UV origins of CP-violating leptonic Yukawa couplings
Nejc Košnik, Ajdin Palavrić, Aleks Smolkovič
TL;DR
The paper investigates CP-violating modifications of leptonic Higgs Yukawa couplings, using the SMEFT as a bridge to connect UV completions with collider and low-energy observables. It demonstrates that dipole moments, EDMs, and EWPT provide strong, complementary constraints to direct Higgs measurements on the CP structure, notably via Barr–Zee contributions to the electron EDM. By systematically analyzing single- and two-field UV completions that generate $[C_{eH}]$ at tree level, the authors show that realistic UV models introduce correlated effects, including one-loop dipoles and tree-level Higgs-current operators, amplifying the phenomenological reach beyond the SMEFT. Representative flavor scenarios reveal a rich interplay between collider data, EDMs, and LFV observables, with MFV implementations offering distinct but testable patterns. The study highlights the importance of combining high- and low-energy probes to robustly test CP-violating lepton Yukawas and guides future explorations in both leptonic and quark sectors.
Abstract
Probing the CP nature of the Higgs Yukawa couplings is a promising avenue for unraveling new physics effects.

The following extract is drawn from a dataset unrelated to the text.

Computed values

With r2SCAN, we obtain for ordered In0.5Al0.5P0.25Sb0.75 (010) (space group #8) (6.6 Å slab) an E_vac − E_CBM of 4.63 eV. With PBEsol+D3(BJ), we obtain for ordered HgS0.5Se0.5 (110) (space group #122) (10.6 Å slab) an E_vac − E_CBM of 5.00 eV. With HSE06, we obtain for a nanosheet of As2F12Mn (space group #2) (2 monolayers) an E_vac − E_CBM of 4.91 eV. With PBEsol, we obtain for a tellurium-on-selenium substitution (Te_Se) in a sheet of ordered NiSe0.5S1.5 (site fraction 1/6) (remark: doubtful) an E_vac − E_CBM of 5.00 eV.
DFT results

Calculations on ordered In1.25Ga0.25Al0.5O3 in P1 (+1% (100) biaxial strain) with HSE06 yield a calculated band gap of 3.36 eV.
With TASK, we obtain for Ti2CuPd5 in I4/mmm (-3.6% biaxial strain in the (001) plane, other dimensions held) a magnetic moment of 0.15 Bohr magnetons per atom.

In this work, we investigate the possible single- and two-field UV origins of CP-violating leptonic Yukawa couplings, using the Standard Model Effective Field Theory as a stepping stone. We demonstrate a rich set of constraints on the UV model parameters, including direct Higgs measurements, electric and magnetic dipole moments of leptons, charged lepton flavor violating observables, and electroweak precision tests. Studying representative flavor assumptions we find that the precision constraints are often, but not always, more constraining than the dedicated LHC analyses of modified leptonic Yukawa couplings.